The title of Chandler's book originated in a blog post by Josh Patterson, one of the pastors at the Village Church. It's worth reading it's entirety:
Is the gospel assumed in your relationships? Or, is the gospel
explicit? I have been thinking about this distinction for a few days
now. Those who live life under the banner of an assumed gospel simply
navigate the waters of life with an underlying foundation that is
personal and meaningful. An assumed gospel often means that a person
deeply values the gospel and tries to live life according to the gospel.
On the contrary, those who are explicit about the gospel in their
relationships have a different effect. By living out the gospel and
speaking about the gospel and working through the gospel (verbally),
they are helping to connect the dots for those around them. Their kids
hear how the gospel relates to the family finances or time or
relationships or arguments. Their neighbors hear about the hope within.

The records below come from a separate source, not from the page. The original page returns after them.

Se 6.529 1.888 7.852
Se 9.837 1.892 7.855
Se 13.139 1.898 7.852
Se 1.556 4.535 7.875
Se 4.883 4.709 7.854
Se 8.183 4.729 7.855
Se 11.478 4.736 7.854
Se 14.77 4.734 7.856
Se 0.001 7.523 7.86
Se 3.255 7.516 7.859
Se -3.278 7.564 7.852
Se 6.546 7.57 7.854
Se 9.834 7.583 7.855
Se 13.122 7.583 7.854
Se -4.924 10.426 7.855
Se -1.632 10.402 7.853
Se 1.647 10.399 7.855
Se 4.927 10.416 7.859
Se 8.202 10.438 7.854
Se 11.48 10.44 7.854
Se -6.574 13.294 7.852
Se -3.273 13.255 7.853
Se 0.014 13.253 7.854
Se 3.303 13.266 7.855
Se 6.603 13.315 7.859
Se 9.847 13.308 7.854
Se -1.631 16.098 7.853
Se 1.66 16.104 7.853
Se 4.97 16.129 7.86
Se 8.335 16.277 7.875
Mo 13.145 0.007 9.5
Mo 16.46 0.055 9.5
Mo 0.181 0.313 9.5
Mo 1.462 2.528 9.5
Mo -1.625 2.832 9.5
Mo 4.879 2.827 9.5
Mo 8.182 2.832 9.5
Mo 11.484 2.839 9.5
Mo 14.78 2.843 9.5
Mo -0.021 5.609 9.5
Mo 3.233 5.599 9.5
Mo -3.275 5.67 9.5
Mo 6.537 5.67 9.5
Mo 9.83 5.682 9.5
Mo 13.12 5.686 9.5
Mo -4.92 8.526 9.5
Mo -1.637 8.504 9.5
Mo 1.634 8.495 9.5
Mo 4.903 8.503 9.5
Mo 8.191 8.532 9.5
Mo 11.478 8.537 9.5
Mo -6.564 11.39 9.5
Mo -3.273 11.36 9.5
Mo 0.008 11.355 9.5
Mo 3.286 11.364 9.5
Mo 6.572 11.394 9.5
Mo 9.842 11.396 9.5
Mo -4.913 14.212 9.5
Mo -1.629 14.201 9.5
Mo 1.655 14.207 9.5
Mo 4.945 14.229 9.5
Mo -8.212 14.253 9.5
Mo 8.251 14.292 9.5
Mo -6.541 17.038 9.5
Mo -3.28 17.041 9.5
Mo 0.01 17.046 9.5
Se 6.529 1.888 11.148
Se 9.837 1.892 11.145
Se 13.139 1.898 11.148
Se 1.556 4.535 11.125
Se 4.883 4.709 11.146
Se 8.183 4.729 11.146
Se 11.478 4.736 11.146
Se 14.77 4.734 11.144
Se 0.001 7.523 11.14
Se 3.255 7.516 11.141
Se -3.278 7.564 11.148
Se 6.546 7.57 11.146
Se 9.834 7.583 11.145
Se 13.122 7.583 11.146
Se -4.924 10.426 11.145
Se -1.632 10.402 11.146
Se 1.647 10.398 11.145
Se 4.927 10.416 11.141
Se 8.202 10.438 11.146
Se 11.48 10.44 11.145
Se -6.574 13.294 11.147
Se -3.273 13.255 11.147
Se 0.014 13.253 11.146
Se 3.302 13.265 11.145
Se 6.603 13.315 11.141
Se 9.847 13.308 11.146
Se -1.631 16.098 11.147
Se 1.66 16.104 11.147
Se 4.97 16.129 11.14
Se 8.335 16.277 11.125
Se 3.182 1.862 11.157
Se 16.456 1.911 11.175
Se -1.631 4.684 11.175
Se -4.909 16.095 11.156
Se -8.225 16.206 11.157

A slab (Mo36Se70), relaxed in HSE06:
106
Lattice="19.6876 0 0 -9.8438 17.05 0 0 0 19" pbc="T T F"
Se 4.902 4.724 7.844
Se 8.198 4.733 7.85
Se 6.558 7.575 7.85
Se 3.13 1.912 7.857
Se 6.519 1.902 7.851
Se 9.847 1.9 7.856
Se 13.173 1.903 7.859
Se 16.558 1.913 7.864
Se -1.581 4.596 7.861
Se 1.581 4.596 7.856
Se 11.494 4.733 7.854
Se 14.788 4.723 7.853
Se -3.266 7.534 7.855
Se 0 7.534 7.853
Se 3.267 7.536 7.851
Se 9.845 7.578 7.853
Se 13.132 7.572 7.854
Se -4.926 10.417 7.856
Se -1.642 10.405 7.854
Se 1.644 10.406 7.854
Se 4.928 10.419 7.856
Se 8.205 10.429 7.854
Se 11.484 10.428 7.854
Se -6.593 13.296 7.856
Se -3.295 13.268 7.854
Se 0.002 13.263 7.854
Se 3.298 13.27 7.858
Se 6.594 13.298 7.859
Se 9.844 13.287 7.853
Se -4.96 16.125 7.853
Se -1.65 16.112 7.854
Se 1.657 16.113 7.858
Se 4.963 16.127 7.861
Se -8.294 16.223 7.861
Se 8.295 16.225 7.865
Mo 3.222 0.036 9.499
Mo 6.536 0.01 9.497
Mo 9.845 0.005 9.501
Mo 13.155 0.011 9.505
Mo 16.469 0.036 9.507
Mo 0.002 0.279 9.504
Mo -1.398 2.704 9.503
Mo 1.401 2.703 9.498
Mo 4.858 2.847 9.496
Mo 8.184 2.841 9.498
Mo 11.506 2.841 9.503
Mo 14.832 2.847 9.505
Mo 0.002 5.614 9.498
Mo 3.254 5.625 9.495
Mo 16.436 5.626 9.502
Mo 6.55 5.676 9.497
Mo 9.845 5.681 9.5
Mo 13.14 5.676 9.503
Mo -4.91 8.509 9.501
Mo -1.635 8.496 9.498
Mo 1.636 8.497 9.497
Mo 4.912 8.508 9.498
Mo 8.201 8.527 9.5
Mo 11.488 8.527 9.502
Mo -6.571 11.385 9.501
Mo -3.284 11.365 9.499
Mo 0.001 11.359 9.498
Mo 3.286 11.365 9.5
Mo 6.573 11.385 9.503
Mo 9.845 11.383 9.504
Mo -4.944 14.228 9.499
Mo -1.647 14.213 9.499
Mo 1.649 14.213 9.502
Mo 4.946 14.228 9.506
Mo 8.241 14.263 9.506
Mo 11.449 14.262 9.503
Se 3.132 1.914 11.138
Se 6.517 1.903 11.142
Se 9.843 1.9 11.144
Se 16.56 1.915 11.146
Se -1.579 4.599 11.142
Se 1.583 4.597 11.138
Se 4.901 4.724 11.147
Se 8.195 4.733 11.146
Se -3.264 7.536 11.146
Se 0.002 7.534 11.143
Se 3.266 7.534 11.142
Se 6.556 7.572 11.146
Se 9.844 7.578 11.149
Se -4.924 10.418 11.145
Se -1.641 10.405 11.143
Se 1.643 10.404 11.143
Se 4.926 10.416 11.144
Se -6.59 13.296 11.147
Se -3.294 13.268 11.143
Se 0 13.261 11.145
Se 3.295 13.267 11.147
Se -4.959 16.126 11.143
Se -1.653 16.112 11.143
Se 1.653 16.112 11.147
Se -8.291 16.225 11.143
Se 8.298 16.226 11.147
Se 13.17 1.904 11.151
Se 11.492 4.734 11.15
Se 14.789 4.725 11.155
Se 13.133 7.574 11.15
Se 8.205 10.427 11.151
Se 11.485 10.428 11.151
Se 6.593 13.296 11.151
Se 9.846 13.286 11.156
Se 4.962 16.126 11.151

A slab (Mo36Se70, charge -1, net moment 1 μB), relaxed in HSE06:
106
Lattice="19.6876 0 0 -9.8438 17.05 0 0 0 19" pbc="T T F"
Se 3.161 1.884 7.845
Se 14.778 4.729 7.849
Se -4.932 16.109 7.849
Se -8.254 16.213 7.844
Se 6.525 1.894 7.855
Se 9.845 1.896 7.855
Se 13.162 1.901 7.854
Se 16.524 1.916 7.859
Se -1.6 4.621 7.86
Se 1.571 4.567 7.875
Se 4.894 4.714 7.851
Se 8.192 4.73 7.853
Se 11.487 4.734 7.853
Se -3.269 7.542 7.854
Se 0.002 7.532 7.854
Se 3.262 7.524 7.857
Se 6.552 7.57 7.854
Se 9.84 7.58 7.853
Se 13.129 7.577 7.853
Se -4.922 10.418 7.855
Se -1.636 10.401 7.855
Se 1.647 10.401 7.855
Se 4.929 10.416 7.857
Se 8.205 10.433 7.853
Se 11.484 10.433 7.853
Se -6.581 13.294 7.854
Se -3.282 13.26 7.854
Se 0.009 13.256 7.854
Se 3.3 13.265 7.855
Se 6.6 13.306 7.857
Se 9.849 13.297 7.851
Se -1.64 16.104 7.854
Se 1.659 16.108 7.855
Se 4.962 16.124 7.854
Se 8.315 16.249 7.874
Mo 3.264 0.011 9.5
Mo 6.551 -0.001 9.5
Mo 9.851 0 9.5
Mo 13.153 0.007 9.5
Mo 16.454 0.037 9.5
Mo 0.105 0.295 9.5
Mo 1.44 2.605 9.5
Mo -1.456 2.731 9.5
Mo 4.867 2.833 9.5
Mo 8.186 2.835 9.5
Mo 11.499 2.839 9.5
Mo 14.811 2.852 9.5
Mo -0.008 5.624 9.5
Mo 3.249 5.611 9.5
Mo 16.421 5.638 9.5
Mo 6.545 5.67 9.5
Mo 9.839 5.681 9.5
Mo 13.131 5.68 9.5
Mo -4.912 8.513 9.5
Mo -1.632 8.497 9.5
Mo 1.634 8.495 9.5
Mo 4.908 8.505 9.5
Mo 8.198 8.528 9.5
Mo 11.484 8.531 9.5
Mo -6.566 11.385 9.5
Mo -3.277 11.36 9.5
Mo 0.006 11.356 9.5
Mo 3.288 11.363 9.5
Mo 6.573 11.389 9.5
Mo 9.846 11.389 9.5
Mo -4.926 14.219 9.5
Mo -1.636 14.206 9.5
Mo 1.653 14.209 9.5
Mo 4.945 14.229 9.5
Mo -8.224 14.261 9.5
Mo 8.25 14.274 9.5
Se 6.525 1.894 11.145
Se 9.845 1.896 11.144
Se 13.162 1.901 11.145
Se 16.524 1.916 11.141
Se -1.601 4.621 11.14
Se 1.571 4.567 11.125
Se 4.895 4.714 11.149
Se 8.192 4.73 11.147
Se 11.487 4.734 11.147
Se -3.269 7.542 11.145
Se 0.002 7.532 11.146
Se 3.262 7.524 11.143
Se 6.552 7.57 11.146
Se 9.84 7.58 11.146
Se 13.128 7.577 11.147
Se -4.922 10.418 11.144
Se -1.636 10.401 11.145
Se 1.647 10.401 11.145
Se 4.929 10.416 11.142
Se 8.205 10.433 11.146
Se 11.484 10.433 11.147
Se -6.581 13.294 11.145
Se -3.282 13.26 11.145
Se 0.009 13.256 11.146
Se 3.3 13.265 11.145
Se 6.6 13.306 11.143
Se 9.849 13.297 11.149
Se -1.64 16.104 11.145
Se 1.659 16.108 11.145
Se 4.962 16.124 11.146
Se 8.315 16.249 11.125
Se 3.161 1.884 11.156
Se 14.778 4.729 11.151
Se -4.932 16.109 11.151
Se -8.254 16.213 11.155

A slab (Mo36Se70, charge -1, net moment 1 μB), relaxed in HSE06:
106
Lattice="19.6876 0 0 -9.8438 17.05 0 0 0 19" pbc="T T F"
Se 3.186 1.898 7.843
Se 16.501 1.898 7.844
Se 4.907 4.723 7.85
Se 6.534 1.898 7.853
Se 9.843 1.895 7.855
Se 13.153 1.898 7.853
Se -1.591 4.583 7.874
Se 1.59 4.583 7.875
Se 8.198 4.734 7.852
Se 11.488 4.734 7.852
Se 14.779 4.723 7.85
Se -3.267 7.531 7.856
Se -0.001 7.524 7.854
Se 3.265 7.53 7.856
Se 6.557 7.577 7.854
Se 9.843 7.585 7.853
Se 13.13 7.577 7.854
Se -4.927 10.419 7.857
Se -1.642 10.398 7.856
Se 1.641 10.397 7.856
Se 4.926 10.419 7.857
Se 8.204 10.439 7.854
Se 11.482 10.439 7.854
Se -6.593 13.307 7.857
Se -3.291 13.261 7.855
Se 0 13.253 7.854
Se 3.29 13.261 7.855
Se 6.592 13.307 7.857
Se 9.843 13.307 7.851
Se -4.943 16.116 7.851
Se -1.648 16.104 7.854
Se 1.647 16.104 7.854
Se 4.942 16.116 7.851
Se -8.286 16.249 7.861
Se 8.285 16.249 7.862
Mo 3.257 0.028 9.5
Mo 6.547 0.003 9.5
Mo 9.843 -0.001 9.5
Mo 13.14 0.003 9.5
Mo 16.429 0.028 9.5
Mo 0 0.331 9.5
Mo -1.488 2.64 9.5
Mo 1.487 2.639 9.5
Mo 4.883 2.841 9.5
Mo 8.191 2.839 9.5
Mo 11.496 2.839 9.5
Mo 14.803 2.841 9.5
Mo -0.001 5.616 9.5
Mo 3.262 5.621 9.5
Mo 16.424 5.622 9.5
Mo 6.554 5.678 9.5
Mo 9.843 5.685 9.5
Mo 13.133 5.678 9.5
Mo -4.912 8.511 9.5
Mo -1.633 8.492 9.5
Mo 1.632 8.492 9.5
Mo 4.911 8.51 9.5
Mo 8.201 8.535 9.5
Mo 11.486 8.535 9.5
Mo -6.571 11.392 9.5
Mo -3.283 11.361 9.5
Mo -0.001 11.353 9.5
Mo 3.282 11.361 9.5
Mo 6.57 11.392 9.5
Mo 9.843 11.397 9.5
Mo -4.934 14.225 9.5
Mo -1.644 14.205 9.5
Mo 1.643 14.205 9.5
Mo 4.933 14.225 9.5
Mo -8.24 14.279 9.5
Mo 8.239 14.279 9.5
Se 6.534 1.898 11.147
Se 9.843 1.895 11.145
Se 13.153 1.898 11.147
Se -1.591 4.583 11.126
Se 1.59 4.583 11.125
Se 8.198 4.734 11.148
Se 11.488 4.734 11.148
Se -3.267 7.531 11.144
Se -0.001 7.524 11.146
Se 3.265 7.53 11.144
Se 6.557 7.577 11.147
Se 9.843 7.585 11.147
Se 13.13 7.577 11.147
Se -4.927 10.419 11.143
Se -1.642 10.398 11.145
Se 1.641 10.398 11.145
Se 4.926 10.419 11.143
Se 8.204 10.439 11.147
Se 11.482 10.439 11.147
Se -6.593 13.307 11.143
Se -3.291 13.261 11.145
Se -0.001 13.253 11.146
Se 3.29 13.261 11.145
Se 6.592 13.307 11.143
Se 9.843 13.307 11.149
Se -4.943 16.116 11.149
Se -1.648 16.104 11.146
Se 1.647 16.104 11.146
Se 4.942 16.116 11.149
Se -8.286 16.249 11.139
Se 8.285 16.249 11.139
Se 3.186 1.898 11.157
Se 16.501 1.898 11.156
Se 4.907 4.723 11.15
Se 14.779 4.723 11.15

A slab (Mo36Se70, charge -2), relaxed in HSE06:
106
Lattice="19.6876 0 0 -9.8438 17.05 0 0 0 19" pbc="T T F"
Se 3.193 1.849 7.824
Se 14.753 4.745 7.847
Se -0.011 7.539 7.848
Se -4.902 16.092 7.843
Se -8.205 16.189 7.823
Se 6.53 1.887 7.855
Se 9.843 1.897 7.856
Se 13.155 1.91 7.854
Se 16.516 1.947 7.871
Se 1.525 4.524 7.896
Se -1.634 4.648 7.857
Se 4.867 4.703 7.855
Se 8.173 4.731 7.854
Se 11.469 4.741 7.853
Se 3.242 7.511 7.86
Se -3.281 7.555 7.854
Se 6.534 7.57 7.856
Se 9.824 7.587 7.855
Se 13.113 7.589 7.853
Se -4.924 10.422 7.855
Se -1.635 10.405 7.854
Se 1.645 10.402 7.856
Se 4.921 10.418 7.858
Se 8.195 10.442 7.856
Se 11.475 10.443 7.854
Se -6.57 13.289 7.854
Se -3.269 13.255 7.853
Se 0.017 13.256 7.853
Se 3.304 13.272 7.856
Se 6.601 13.323 7.859
Se 9.847 13.314 7.854
Se -1.626 16.1 7.853
Se 1.664 16.111 7.854
Se 4.966 16.14 7.852
Se 8.337 16.291 7.892
Mo 9.857 0.001 9.5
Mo 13.153 0.013 9.5
Mo 16.438 0.074 9.5
Mo 0.228 0.297 9.5
Mo 1.473 2.482 9.5
Mo -1.456 2.781 9.5
Mo 4.871 2.817 9.5
Mo 8.184 2.834 9.5
Mo 11.491 2.846 9.5
Mo 14.795 2.872 9.5
Mo -0.065 5.645 9.5
Mo 3.217 5.595 9.5
Mo 6.524 5.668 9.5
Mo 9.821 5.686 9.5
Mo 13.11 5.693 9.5
Mo 16.393 5.654 9.5
Mo -1.637 8.506 9.5
Mo 1.621 8.495 9.5
Mo 4.891 8.505 9.5
Mo 8.182 8.534 9.5
Mo 11.47 8.54 9.5
Mo 14.764 8.522 9.5
Mo -6.566 11.386 9.5
Mo -3.274 11.36 9.5
Mo 0.006 11.359 9.5
Mo 3.285 11.368 9.5
Mo 6.564 11.399 9.5
Mo 9.838 11.4 9.5
Mo -4.908 14.209 9.5
Mo -1.625 14.203 9.5
Mo 1.657 14.213 9.5
Mo 4.945 14.244 9.5
Mo -8.206 14.255 9.5
Mo 8.25 14.297 9.5
Mo -6.536 17.03 9.5
Mo -3.274 17.039 9.5
Se 6.53 1.888 11.145
Se 9.843 1.898 11.144
Se 13.155 1.91 11.146
Se 16.516 1.947 11.129
Se 1.525 4.524 11.104
Se -1.634 4.648 11.143
Se 4.867 4.703 11.145
Se 8.173 4.731 11.145
Se 11.469 4.741 11.146
Se 3.242 7.511 11.14
Se -3.281 7.555 11.145
Se 6.534 7.57 11.144
Se 9.824 7.587 11.145
Se 13.113 7.589 11.146
Se -4.924 10.422 11.145
Se -1.635 10.405 11.146
Se 1.645 10.402 11.143
Se 4.921 10.418 11.141
Se 8.195 10.442 11.144
Se 11.475 10.443 11.145
Se -6.57 13.289 11.146
Se -3.269 13.255 11.147
Se 0.017 13.256 11.147
Se 3.305 13.272 11.144
Se 6.601 13.323 11.141
Se 9.847 13.314 11.145
Se -1.626 16.1 11.147
Se 1.664 16.112 11.145
Se 4.966 16.14 11.148
Se 8.337 16.291 11.108
Se 3.193 1.849 11.176
Se 14.753 4.745 11.153
Se -0.011 7.539 11.152
Se -4.902 16.092 11.157
Se -8.205 16.189 11.177

A slab (Mo36Se70), relaxed in rev-vdW-DF2:
106
Lattice="19.8217 0 0 -9.9108 17.1661 0 0 0 19" pbc="T T F"
Se 3.153 1.925 7.837
Se 6.563 1.914 7.83
Se 9.911 1.911 7.834
Se 13.259 1.914 7.832
Se 16.667 1.925 7.839
Se -1.594 4.628 7.838
Se 1.592 4.627 7.837
Se 4.933 4.755 7.826
Se 8.251 4.764 7.829
Se 11.57 4.764 7.83
Se 14.887 4.754 7.828
Se -3.289 7.586 7.831
Se -0.001 7.582 7.832
Se 3.288 7.586 7.83
Se 6.6 7.624 7.829
Se 9.91 7.629 7.829
Se 13.221 7.623 7.83
Se -4.961 10.487 7.834
Se -1.654 10.474 7.833
Se 1.653 10.474 7.833
Se 4.959 10.487 7.834
Se 8.259 10.499 7.83
Se 11.561 10.498 7.83
Se -6.637 13.385 7.831
Se -3.319 13.357 7.833
Se 0 13.351 7.832
Se 3.318 13.357 7.834
Se 6.636 13.386 7.832
Se 9.91 13.376 7.828
Se -4.996 16.234 7.832
Se -1.665 16.221 7.833
Se 1.665 16.221 7.834
Se 4.995 16.235 7.835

Co-workers are privy to the reality that this person is not simply a
moral guy/girl, but one who is forgiven and transformed by the death and
resurrection of Christ.
I want to encourage you to begin, and with some of you, continue to
make the gospel explicit in your relationships. Don't waste life by
living an assumed gospel; rather, flesh it out and connect the dots for
yourself and those around you. Talk with your spouse about how Christ's
Person and work relates to everything. Pass this on to your kids.
Mention Christ. Talk about Christ. Point to Christ. Relate to Christ.
Oftentimes where the gospel is assumed, it is quickly lost.